Federal prosecutors filed a wire fraud conspiracy charge Monday against a Broward County man who they say fed more than $20 million from investors and lenders to Scott Rothstein's massive Ponzi scheme in the four months before it collapsed.
Frank Preve, 70, of Coral Springs, faces up to five years in federal prison and a $250,000 fine if he is convicted of the criminal charge.
Preve was an independent contractor who worked for what became known as the Banyon Group of hedge funds, which invested more than $157 million in Rothstein's $1.4 billion investment fraud scheme, according to court records.
Rothstein is serving 50 years in prison after admitting that he ripped off investors by claiming that they could make massive amounts of money by investing in confidential settlements obtained on behalf of people who claimed they were whistleblowers or victims of sexual harassment or discrimination.
Rothstein claimed that these plaintiffs were willing to accept discounted lump-sum payments up front rather than wait to be paid in installments over a longer period of time. Rothstein convinced investors that they could make huge profits on millions of dollars worth of settlements if they paid out the smaller lump-sum payments to the plaintiffs and then collected the full installment amounts over time.
But Rothstein has admitted that there were no confidential settlements and the whole thing was a Ponzi scheme – which means new investors' money was used to pay older investors until the fraud was exposed in late October 2009.
The Banyon Group, led by hedge fund manager George Levin, obtained funding to buy the confidential settlements by finding investors and obtaining loans, prosecutors wrote in their criminal complaint filed Monday in federal court in Fort Lauderdale.
Preve's role, according to prosecutors, was to help find investors and lenders, coordinate the funding and arrange the payouts to investors.
But prosecutors said he later participated in the fraud conspiracy by failing to tell investors and lenders about significant problems with the so-called investment and continuing to supply more than $20 million to Rothstein's fraud, according to the charge.

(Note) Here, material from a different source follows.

6.36, 34.73], [-4.86, 6.36, 31.68], [-6.87, 4.24, 31.61], [-6.98, 4.28, 28.47], [-4.84, 6.36, 28.12], [-0.81, 6.36, 37.65], [-2.83, 4.24, 37.99], [-2.83, 4.24, 34.77], [-0.81, 6.36, 34.73], [-0.82, 6.36, 31.73], [-2.85, 4.24, 31.62], [-2.73, 4.26, 28.5], [-0.71, 6.36, 28.57], [-8.91, 2.12, 37.65], [-10.93, 8.48, 37.99], [-10.93, 8.48, 34.77], [-8.91, 2.11, 34.73], [-8.9, 2.11, 31.75], [-10.94, 8.48, 31.86], [-10.94, 0.01, 29.02], [-8.94, 2.12, 28.62], [-4.86, 2.12, 37.65], [-6.88, 8.48, 37.99], [-6.88, 8.48, 34.77], [-4.86, 2.11, 34.73], [-4.86, 2.12, 31.71], [-6.87, 8.48, 31.61], [-6.98, 8.44, 28.48], [-4.84, 2.12, 27.94], [-0.81, 2.12, 37.65], [-2.83, 8.48, 37.99], [-2.83, 8.48, 34.77], [-0.81, 2.11, 34.73], [-0.83, 2.11, 31.7], [-2.86, 8.48, 31.61], [-2.73, 8.45, 28.48], [-0.76, 2.11, 28.46]], "relaxed_positions_A": [[-3.81, 4.06, 6.81], [-3.81, 0.18, 6.81], [-5.52, 6.37, 7.22], [-2.82, 2.12, 7.51], [-5.85, 8.47, 7.67], [-5.85, 4.27, 7.67], [-3.13, 6.37, 7.33], [-0.42, 2.12, 7.81], [-1.77, 4.89, 8.71], [-1.77, 7.84, 8.7], [-5.06, 4.53, 9.63], [-5.06, 8.21, 9.63], [-3.35, 2.12, 9.75], [-0.33, 6.36, 10.39], [-3.0, 8.47, 10.48], [-3.0, 4.26, 10.48], [-5.71, 2.12, 10.66], [-2.68, 6.37, 11.27], [-1.18, 3.66, 11.64], [-1.18, 0.59, 11.64], [-4.22, 3.66, 12.32], [-4.22, 0.59, 12.32], [-5.71, 6.37, 12.69], [-2.74, 2.12, 13.36], [-6.07, 0.0, 13.45], [-6.07, 4.24, 13.45], [-3.34, 6.37, 13.54], [-0.36, 2.12, 14.21], [-1.86, 4.83, 14.57], [-1.86, 7.9, 14.57], [-4.9, 4.83, 15.26], [-4.9, 7.9, 15.26], [-3.4, 2.12, 15.62], [-0.3, 6.37, 16.29], [-3.04, 0.0, 16.38], [-3.04, 4.24, 16.38], [-5.77, 2.12, 16.48], [-2.67, 6.37, 17.15], [-1.18, 3.66, 17.51], [-1.18, 0.59, 17.51], [-4.22, 3.66, 18.19], [-4.22, 0.59, 18.19], [-5.71, 6.37, 18.55], [-2.74, 2.12, 19.22], [-6.07, 0.0, 19.32], [-6.07, 4.24, 19.32], [-3.34, 6.37, 19.41], [-0.36, 2.12, 20.08], [-1.86, 4.83, 20.44], [-1.86, 7.9, 20.44], [-4.8, 4.86, 21.04], [-4.8, 7.88, 21.05], [-3.35, 2.12, 21.54], [-0.28, 6.36, 22.19], [-3.01, 8.49, 22.23], [-3.01, 4.25, 22.23], [-5.77, 2.12, 22.32], [-2.7, 6.37, 23.01], [-0.94, 4.04, 23.14], [-0.93, 0.2, 23.13], [-4.17, 3.69, 24.09], [-4.19, 0.6, 24.07], [-5.61, 6.37, 24.5], [-2.92, 2.13, 25.36], [-6.15, 0.02, 24.92], [-6.16, 4.23, 24.92], [-3.29, 6.34, 25.17], [-0.62, 2.12, 25.09], [-2.27, 4.43, 26.18], [-2.28, 8.29, 26.16], [-9.89, 4.06, 6.81], [-9.89, 0.18, 6.81], [-11.6, 6.37, 7.22], [-8.89, 2.12, 7.51], [-11.93, 8.47, 7.67], [-11.92, 4.27, 7.67], [-9.21, 6.37, 7.33], [-6.49, 2.12, 7.81], [-7.84, 4.89, 8.71], [-7.84, 7.84, 8.7], [-11.13, 4.53, 9.63], [-11.14, 8.21, 9.63], [-9.43, 2.12, 9.75], [-6.4, 6.36, 10.39], [-9.08, 8.47, 10.48], [-9.08, 4.26, 10.48], [-11.79, 2.12, 10.66], [-8.76, 6.37, 11.27], [-7.25, 3.66, 11.64], [-7.25, 0.59, 11.64], [-10.29, 3.66, 12.32], [-10.29, 0.59, 12.32], [-11.79, 6.37, 12.69], [-8.81, 2.12, 13.36], [0.0, 0.0, 13.45], [0.0, 4.24, 13.45], [-9.41, 6.37, 13.54], [-6.44, 2.12, 14.21], [-7.93, 4.83, 14.57], [-7.93, 7.9, 14.57], [-10.97, 4.83, 15.26], [-10.97, 7.9, 15.26], [-9.48, 2.12, 15.62], [-6.38, 6.37, 16.29], [-9.11, 0.0, 16.38], [-9.11, 4.24, 16.38], [-11.85, 2.12, 16.48], [-8.75, 6.37, 17.15], [-7.25, 3.66, 17.51], [-7.25, 0.59, 17.51], [-10.29, 3.66, 18.19], [-10.29, 0.59, 18.19], [-11.79, 6.37, 18.55], [-8.81, 2.12, 19.22], [0.0, 0.0, 19.32], [0.0, 4.24, 19.32], [-9.41, 6.37, 19.41], [-6.44, 2.12, 20.08], [-7.93, 4.83, 20.44], [-7.93, 7.9, 20.44], [-10.89, 4.85, 21.09], [-10.89, 7.87, 21.09], [-9.47, 2.12, 21.62], [-6.39, 6.37, 22.06], [-9.12, 8.47, 22.3], [-9.12, 4.25, 22.3], [-11.89, 2.13, 22.41], [-8.8, 6.36, 23.16], [-6.99, 4.06, 22.99], [-7.0, 0.18, 23.0], [-10.23, 3.74, 24.26], [-10.22, 0.47, 24.28], [-11.82, 6.36, 24.66], [-9.02, 2.12, 25.5], [-0.16, 8.48, 25.16], [-0.15, 4.25, 25.16], [-9.31, 6.38, 25.38], [-6.76, 2.12, 25.0], [-7.87, 4.55, 26.26], [-7.86, 8.18, 26.26], [-9.02, 6.37, 37.43], [-11.05, 4.25, 37.77], [-11.05, 4.25, 34.55], [-9.02, 6.37, 34.51], [-9.0, 6.37, 31.65], [-11.05, 4.24, 31.68], [-11.07, 4.2, 28.89], [-9.14, 6.36, 28.69], [-4.97, 6.37, 37.43], [-7.0, 4.25, 37.77], [-7.0, 4.25, 34.55], [-4.97, 6.37, 34.51], [-4.94, 6.37, 31.44], [-6.98, 4.25, 31.51], [-7.15, 4.3, 28.41], [-4.97, 6.36, 28.21], [-0.92, 6.37, 37.43], [-2.95, 4.25, 37.77], [-2.95, 4.25, 34.55], [-0.92, 6.37, 34.51], [-0.97, 6.36, 31.55], [-2.96, 4.24, 31.53], [-2.8, 4.29, 28.46], [-0.8, 6.36, 28.5], [-9.02, 2.13, 37.43], [-11.05, 8.49, 37.77], [-11.05, 8.49, 34.55], [-9.02, 2.12, 34.51], [-8.98, 2.12, 31.61], [-11.05, 8.49, 31.68], [-11.07, 0.04, 28.89], [-9.06, 2.12, 28.59], [-4.97, 2.13, 37.43], [-7.0, 8.49, 37.77], [-7.0, 8.49, 34.55], [-4.97, 2.12, 34.51], [-4.94, 2.12, 31.44], [-6.98, 8.48, 31.51], [-7.15, 8.43, 28.42], [-4.95, 2.12, 28.2], [-0.92, 2.13, 37.43], [-2.95, 8.49, 37.77], [-2.95, 8.49, 34.55], [-0.92, 2.12, 34.51], [-0.98, 2.12, 31.52], [-2.95, 8.49, 31.53], [-2.8, 8.43, 28.45], [-0.89, 2.12, 28.47]], "largest_force_eV_per_A": 0.075}, "notes_on_the_results": {"known_limit": "Against measurements of liquid metals on crystals with a gap, this method's works of separation did worse than predicting no change. They are those of ideal, clean faces, and can be many times the measured ones, above all on diamond, SiC and nitrides. "}, "run_times": ["structure search with the learned potential PET-MAD and D3 (188 atoms): 456 s on 16 vCPUs (AMD EPYC).", "r²SCAN+rVV10 potentials and edges of a bulk crystal in our DFT code (20 atoms): 8 s on 16 vCPUs (AMD EPYC).", "HSE06 band edges of a bulk crystal in our DFT code (20 atoms): 29 s on 60 vCPUs (AMD EPYC).", "r²SCAN+rVV10 relaxation of a slab in our DFT code, 3 runs (48 to 188 atoms): 140 to 1,984 s each on 16 vCPUs (Intel Xeon).", "r²SCAN+rVV10 single point of a slab in our DFT code (188 atoms): 547 s on 60 vCPUs (Intel Xeon).", "r²SCAN+rVV10 single point of a slab in our DFT code, 2 runs (48 to 140 atoms): 129 to 601 s each on 16 vCPUs (Intel Xeon)."]}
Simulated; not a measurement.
{"material": "amorphous SiO₂/largely crystalline HfO₂ with an oxide layer of 50% B and 50% P", "family": "dipole layers between amorphous silica and largely crystalline hafnia", "design": {"dopant": "P", "codopant": "B", "share": 50}, "added_cations_1e14_per_cm2": {"B": 3.63, "P": 3.63}, "method": "Learned potentials made this structure. NEP89 quenched the two films, and PET-MAD relaxed them, and then, with every mass set to 25 u, melted the middle of the stack at 5000 K, held it at 3200 K for 4.5 ps, cooled it to 1400 K in 9 ps and then to 100 K, and relaxed it. r²SCAN at 500 eV (PAW, Γ point, dipole correction) then relaxed it for up to 12 steps, towards 0.12 eV/Å. Atoms tagged 0 stayed where the potentials put them, and those tagged 2 moved as one body. The undoped stacks' and crystalline oxides' values were calculated beforehand in the DFT code, with the same PAW files. A threshold shift is the vacuum step of a blank, which is the same stack with a layer of HfO₂, less this stack's. In trials with P alone, no chain of bonds joined the silica to the hafnia in 3 of 16 cells. The shift of such a cell is that of two separate faces with the oxide between them, and not of a bonded gate stack.", "check_against_measurements": "This method missed its check: for six elements, differences between mean shifts were 0.32 V off, where 0.25 was allowed and predicting no change gives 0.44. That supports a large change's direction, and not its size. The other quantities are unchecked. No measured shift was compared for B. No measured shift was compared for P.", "limits": "There is no silicon channel, gate metal or fixed charge, and the layer was put at the interface by hand. The potentials have no explicit long-range electrostatics. PET-MAD's energies favour large dipoles more than r²SCAN's do, so it probably exaggerates differences between layers. The slab's free faces can set its gap. The melt's height is fixed by an assumed volume for each oxide, which the added thickness mostly repeats.", "note": "This is one small glass. Its step scatters from glass to glass by 0.6 to 1.2 V, depending on the layer, so only the mean of many is a prediction. A state's shares are as the DFT code divides it among the atoms, and another division would give other shares.", "zero_of_the_shifts": "The blank only adds HfO₂ to HfO₂, which should shift nothing, yet its vacuum step lies 0.26 ± 0.05 V from that of the stack with no layer, for an unknown cause. So the zero of these shifts is unsure by about that much, and those from the blank were mostly more negative than the measured ones.", "threshold_shift_of_all_cells_V": {"mean": -0.343, "standard_error": 0.113, "cells": 126, "mean_from_the_stack_with_no_layer": -0.078}, "r2SCAN": {"vacuum_step_hafnia_less_silica_eV": -1.799, "slab_gap_eV": 4.196, "highest_filled_state_shares": {"O": 0.95, "Si": 0.0, "Hf": 0.02, "P": 0.03, "B": 0.0}, "lowest_empty_state_shares": {"O": 0.4, "Si": 0.0, "Hf": 0.6, "P": 0.0, "B": 0.0}, "threshold_shift_V": 0.109, "largest_force_left_eV_per_angstrom": 0.034, "dopants": {"B": {"effective_coordination_number": 2.72, "oxygen_bond_angstrom": 1.336, "share_of_its_oxygens_on_Si": 0.0, "share_of_its_oxygens_on_Hf": 0.38}, "P": {"effective_coordination_number": 3.76, "oxygen_bond_angstrom": 1.533, "share_of_its_oxygens_on_Si": 0.13, "share_of_its_oxygens_on_Hf": 0.67}}, "Si_O_Si_bridges": 47, "oxygens_on_one_Si": 2, "O_O_bonds": 0}, "structure_from_the_learned_potentials": {"cell_angstrom": [10.5, 10.5, 29.0], "elements": "O O O O O O O O O Si O O Si Si O Si Si Si O O O O O O O Si O O O O O Si O O O O O O O O O O Si Si Si O Si O O O Si O O O Si Si O O Si Si Si O Si O Si Si O O Si O Si Si O Hf O O O O O O O Hf Hf O O O Hf Hf O Hf O O O Hf Hf O Hf O O O Hf O O O O O O Hf O O O O Hf O O Hf O Hf Hf O O O O Hf O Hf O O O O O Hf O Hf Hf O Hf Hf O Hf O Hf O O P O O P O O B O O O B O B P P O O O B O O O O O", "tags": "100100010010101110101101110110001101111000110010000000101110111110110000222121121221112121122211111112121211212221111122122112111222221221222122111111111111111111111111", "positions_angstrom": [[1.748, 1.458, 10.305], [7.977, 2.748, 6.645], [0.426, 9.484, 7.227], [2.719, 10.132, 11.978], [2.584, 2.646, 5.517], [4.185, 0.449, 5.978], [9.515, 9.741, 5.04], [1.684, 5.646, 9.707], [2.039, 4.202, 7.544], [7.746, 1.691, 7.84], [0.224, 10.424, 11.929], [6.371, 1.012, 7.384], [2.512, 0.594, 9.157], [0.568, 9.525, 5.601], [6.23, 4.096, 12.339], [5.273, 4.978, 9.438], [1.504, 6.004, 11.282], [9.56, 9.828, 8.015], [6.511, 10.132, 9.937], [1.297, 8.131, 5.103], [8.532, 6.261, 9.859], [4.124, 0.629, 9.404], [8.597, 4.931, 5.403], [9.032, 8.327, 11.659], [7.51, 2.051, 9.412], [2.493, 3.43, 13.026], [0.085, 3.268, 6.015], [7.782, 6.225, 12.336], [5.658, 6.014, 10.657], [8.351, 9.051, 7.26], [9.152, 0.88, 7.845], [5.559, 10.349, 6.636], [3.921, 2.89, 12.517], [10.446, 6.153, 11.648], [2.138, 6.81, 7.279], [2.109, 9.523, 9.522], [9.733, 9.528, 9.569], [6.025, 1.646, 11.567], [2.112, 4.791, 12.202], [9.245, 4.48, 7.987], [2.243, 1.184, 7.67], [7.773, 6.522, 7.354], [8.977, 6.73, 11.356], [2.814, 8.892, 10.89], [9.147, 3.828, 6.479], [1.614, 5.299, 5.221], [5.228, 3.038, 11.624], [8.038, 7.598, 5.018], [1.598, 0.23, 5.268], [6.657, 4.666, 8.614], [1.607, 3.85, 6.025], [4.051, 5.562, 8.537], [10.165, 6.702, 6.383], [6.602, 9.758, 5.497], [7.108, 0.99, 10.58], [1.216, 6.734, 5.944], [1.57, 2.085, 12.844], [3.786, 7.469, 14.867], [5.043, 9.775, 9.41], [2.69, 1.112, 6.1], [6.292, 5.686, 12.119], [2.224, 7.485, 11.441], [9.465, 9.789, 11.146], [4.366, 8.689, 10.414], [1.572, 0.817, 11.815], [8.066, 5.465, 8.535], [4.81, 3.593, 10.151], [8.353, 0.426, 11.418], [8.619, 6.443, 5.982], [5.19, 9.317, 7.868], [2.451, 5.576, 8.292], [8.099, 9.102, 5.648], [5.566, 3.945, 22.165], [4.097, 7.446, 23.552], [2.801, 2.198, 23.927], [1.487, 7.417, 18.26], [5.243, 9.195, 23.978], [6.937, 5.684, 20.425], [9.737, 1.804, 20.146], [8.096, 3.947, 21.975], [4.156, 5.637, 19.416], [6.683, 5.695, 22.456], [1.432, 2.198, 22.452], [1.78, 2.17, 20.383], [1.673, 5.851, 20.328], [6.162, 8.266, 14.362], [1.434, 9.197, 22.45], [0.391, 5.521, 18.527], [10.495, 2.195, 23.979], [3.171, 0.576, 19.846], [5.585, 9.676, 16.18], [2.802, 9.2, 23.925], [2.8, 5.701, 23.926], [4.097, 0.445, 23.555], [7.961, 4.016, 19.689], [4.23, 2.253, 19.757], [2.334, 8.103, 16.307], [7.271, 0.064, 18.055], [9.275, 9.01, 19.558], [5.768, 6.198, 15.746], [5.598, 9.138, 18.498], [2.847, 7.447, 21.968], [9.344, 6.013, 19.641], [5.242, 5.694, 23.978], [4.327, 0.244, 17.891], [8.051, 5.698, 23.931], [7.125, 2.198, 20.235], [3.193, 3.892, 19.963], [0.316, 3.948, 22.166], [6.825, 9.242, 20.27], [0.318, 7.448, 22.165], [10.495, 9.197, 23.978], [9.348, 7.447, 23.558], [8.228, 1.093, 16.06], [1.644, 0.51, 18.51], [5.342, 5.67, 17.715], [3.862, 4.293, 16.86], [0.464, 9.37, 18.529], [4.096, 3.944, 23.556], [8.097, 0.447, 21.973], [9.625, 3.794, 18.452], [8.053, 2.199, 23.932], [8.098, 7.446, 21.973], [0.51, 2.249, 18.69], [3.999, 7.764, 17.8], [6.684, 2.197, 22.458], [1.663, 9.096, 20.261], [10.35, 4.847, 14.527], [6.594, 7.367, 18.319], [2.846, 0.447, 21.969], [5.569, 0.447, 22.166], [9.349, 0.445, 23.556], [0.318, 0.447, 22.162], [1.432, 5.698, 22.452], [2.946, 7.452, 19.764], [5.243, 2.196, 23.982], [6.685, 9.196, 22.455], [8.28, 0.511, 19.904], [5.571, 7.446, 22.164], [9.347, 3.946, 23.559], [8.052, 9.199, 23.93], [7.959, 7.409, 19.892], [2.844, 3.947, 21.971], [10.494, 5.697, 23.98], [0.365, 5.791, 15.512], [7.041, 10.404, 14.38], [9.523, 0.615, 17.959], [5.196, 7.036, 14.62], [1.617, 5.115, 16.439], [6.686, 4.382, 18.2], [8.313, 0.542, 17.282], [3.12, 9.942, 15.845], [0.719, 9.163, 16.629], [2.734, 3.85, 14.605], [7.727, 1.007, 14.813], [10.006, 6.153, 16.753], [8.624, 2.644, 12.983], [2.571, 3.827, 16.158], [4.302, 0.274, 16.318], [1.665, 3.956, 18.717], [5.282, 6.317, 13.257], [4.641, 1.511, 15.625], [6.279, 9.476, 14.983], [1.869, 2.593, 16.628], [8.02, 2.019, 13.953], [1.129, 7.036, 15.03], [9.139, 3.228, 12.043], [4.212, 9.216, 19.953]]}, "structure_after_r2SCAN": {"cell_angstrom": [10.5, 10.5, 29.0], "elements": "O O O O O O O O O Si O O Si Si O Si Si Si O O O O O O O Si O O O O O Si O O O O O O O O O O Si Si Si O Si O O O Si O O O Si Si O O Si Si Si O Si O Si Si O O Si O Si Si O Hf O O O O O O O Hf Hf O O O Hf Hf O Hf O O O Hf Hf O Hf O O O Hf O O O O O O Hf O O O O Hf O O Hf O Hf Hf O O O O Hf O Hf O O O O O Hf O Hf Hf O Hf Hf O Hf O Hf O O P O O P O O B O O O B O B P P O O O B O O O O O", "tags": "100100010010101110101101110110001101111000110010000000101110111110110000222121121221112121122211111112121211212221111122122112111222221221222122111111111111111111111111", "positions_angstrom": [[1.737, 1.46, 10.291], [7.977, 2.748, 6.645], [0.426, 9.484, 7.227], [2.707, 10.15, 11.977], [2.584, 2.646, 5.517], [4.185, 0.449, 5.978], [9.515, 9.741, 5.04], [1.648, 5.69, 9.673], [2.039, 4.202, 7.544], [7.746, 1.691, 7.84], [0.215, 10.415, 11.918], [6.371, 1.012, 7.384], [2.514, 0.599, 9.152], [0.568, 9.525, 5.601], [6.135, 4.169, 12.359], [5.276, 4.985, 9.414], [1.477, 6.048, 11.24], [9.56, 9.828, 8.015], [6.509, 10.158, 9.943], [1.297, 8.131, 5.103], [8.518, 6.287, 9.846], [4.124, 0.642, 9.402], [8.597, 4.931, 5.403], [8.966, 8.362, 11.654], [7.501, 2.076, 9.4], [2.444, 3.453, 12.932], [0.085, 3.268, 6.015], [7.757, 6.242, 12.32], [5.665, 6.048, 10.598], [8.351, 9.051, 7.26], [9.152, 0.88, 7.845], [5.559, 10.349, 6.636], [3.87, 2.875, 12.471], [10.431, 6.225, 11.618], [2.138, 6.81, 7.279], [2.115, 9.53, 9.515], [9.731, 9.53, 9.57], [6.028, 1.7, 11.558], [2.079, 4.803, 12.107], [9.245, 4.48, 7.987], [2.243, 1.184, 7.67], [7.773, 6.522, 7.354], [8.948, 6.764, 11.34], [2.816, 8.911, 10.884], [9.147, 3.828, 6.479], [1.614, 5.299, 5.221], [5.196, 3.07, 11.615], [8.038, 7.598, 5.018], [1.598, 0.23, 5.268], [6.657, 4.666, 8.614], [1.607, 3.85, 6.025], [4.051, 5.562, 8.537], [10.165, 6.702, 6.383], [6.602, 9.758, 5.497], [7.101, 1.025, 10.569], [1.216, 6.734, 5.944], [1.512, 2.112, 12.806], [3.731, 7.73, 14.641], [5.046, 9.791, 9.407], [2.69, 1.112, 6.1], [6.26, 5.745, 12.069], [2.229, 7.503, 11.43], [9.442, 9.81, 11.136], [4.371, 8.712, 10.422], [1.549, 0.823, 11.796], [8.066, 5.465, 8.535], [4.8, 3.615, 10.141], [8.358, 0.478, 11.403], [8.619, 6.443, 5.982], [5.19, 9.317, 7.868], [2.451, 5.576, 8.292], [8.099, 9.102, 5.648], [5.475, 4.182, 21.903], [4.005, 7.683, 23.291], [2.71, 2.436, 23.666], [1.404, 7.656, 17.999], [5.152, 9.432, 23.716], [6.838, 5.911, 20.161], [9.612, 2.071, 19.886], [8.005, 4.184, 21.713], [4.065, 5.887, 19.204], [6.592, 5.932, 22.194], [1.341, 2.436, 22.191], [1.684, 2.402, 20.126], [1.564, 6.11, 20.072], [6.125, 8.468, 14.162], [1.342, 9.434, 22.188], [0.29, 5.768, 18.278], [10.403, 2.432, 23.717], [3.067, 0.809, 19.594], [5.468, 9.924, 15.911], [2.711, 9.437, 23.663], [2.709, 5.938, 23.664], [4.005, 0.682, 23.293], [7.891, 4.245, 19.432], [4.128, 2.484, 19.513], [2.244, 8.354, 16.049], [7.177, 0.279, 17.789], [9.167, 9.232, 19.293], [5.67, 6.432, 15.579], [5.492, 9.374, 18.246], [2.755, 7.684, 21.706], [9.238, 6.243, 19.388], [5.15, 5.932, 23.716], [4.232, 0.488, 17.648], [7.96, 5.935, 23.67], [7.012, 2.433, 19.977], [3.102, 4.126, 19.706], [0.225, 4.185, 21.904], [6.721, 9.478, 20.014], [0.226, 7.685, 21.903], [10.404, 9.434, 23.716], [9.256, 7.684, 23.296], [8.176, 1.222, 15.777], [1.535, 0.728, 18.275], [5.278, 5.893, 17.527], [3.709, 4.512, 16.734], [0.36, 9.594, 18.273], [4.004, 4.182, 23.294], [8.006, 0.684, 21.712], [9.536, 4.039, 18.174], [7.962, 2.436, 23.671], [8.007, 7.683, 21.712], [0.419, 2.487, 18.43], [3.891, 8.019, 17.556], [6.593, 2.434, 22.196], [1.558, 9.328, 20.007], [10.183, 5.093, 14.322], [6.482, 7.598, 18.083], [2.755, 0.684, 21.707], [5.477, 0.684, 21.904], [9.258, 0.683, 23.295], [0.227, 0.684, 21.9], [1.34, 5.936, 22.19], [2.852, 7.692, 19.51], [5.152, 2.433, 23.721], [6.593, 9.434, 22.193], [8.17, 0.766, 19.646], [5.479, 7.683, 21.903], [9.255, 4.183, 23.298], [7.961, 9.436, 23.669], [7.86, 7.646, 19.638], [2.753, 4.184, 21.709], [10.402, 5.934, 23.718], [0.24, 6.027, 15.292], [6.876, 10.671, 14.093], [9.428, 0.837, 17.714], [5.134, 7.26, 14.429], [1.444, 5.28, 16.241], [6.61, 4.587, 17.948], [8.229, 0.737, 17.022], [3.021, 10.214, 15.602], [0.629, 9.397, 16.371], [2.644, 3.986, 14.481], [7.615, 1.225, 14.552], [9.895, 6.449, 16.518], [8.505, 2.883, 12.775], [2.443, 4.018, 16.014], [4.206, 0.535, 16.076], [1.546, 4.201, 18.511], [5.22, 6.479, 13.112], [4.543, 1.79, 15.418], [6.165, 9.716, 14.718], [1.74, 2.78, 16.486], [7.905, 2.296, 13.768], [1.077, 7.217, 14.796], [9.021, 3.416, 11.808], [4.114, 9.455, 19.712]]}, "run_times": ["melt and quench of 2 cells with the learned potential PET-MAD, 64 runs (168 atoms): 2,124 to 6,098 s each on 4 vCPUs (AMD EPYC, Intel Xeon).", "r²SCAN relaxation, 128 runs (168 atoms): 118 to 1,279 s each on 16 vCPUs (AMD EPYC, Intel Xeon).", "HSE06 single point, 4 runs (168 atoms): 417 to 1,063 s each on 16 vCPUs (AMD EPYC, Intel Xeon)."]}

Requests for comment from Preve's lawyers, who are representing him in a related complaint filed against him by the U.S. Securities and Exchange Commission, were not returned Monday.
Preve helped prepare a memo that was intended to "inform investors of the potential risks and rewards of the investment," prosecutors wrote.
Some of the "essential steps" included in the memo were promises that an independent third party would verify the original settlement documents executed by the supposed plaintiffs and defendants in the underlying cases — which were, of course, fictional.
Prosecutors say that Preve was well aware from July to October 2009, when Rothstein's fraud was exposed, that Rothstein was not turning over any proof that settlement packages were being executed and that no independent third party was verifying any of the settlements.
Preve also knew that Rothstein had failed to make some of the payments that were due in April 2009 and that his trust accounts at a local bank had been frozen, prosecutors said.
Preve failed to disclose any of those potential problems to his investors and lenders for the last four months of the fraud, prosecutors charged.
Earlier this year, Preve reached a $471,000 settlement in a lawsuit filed by the Rothstein Rosenfeldt Adler law firm bankruptcy trustee.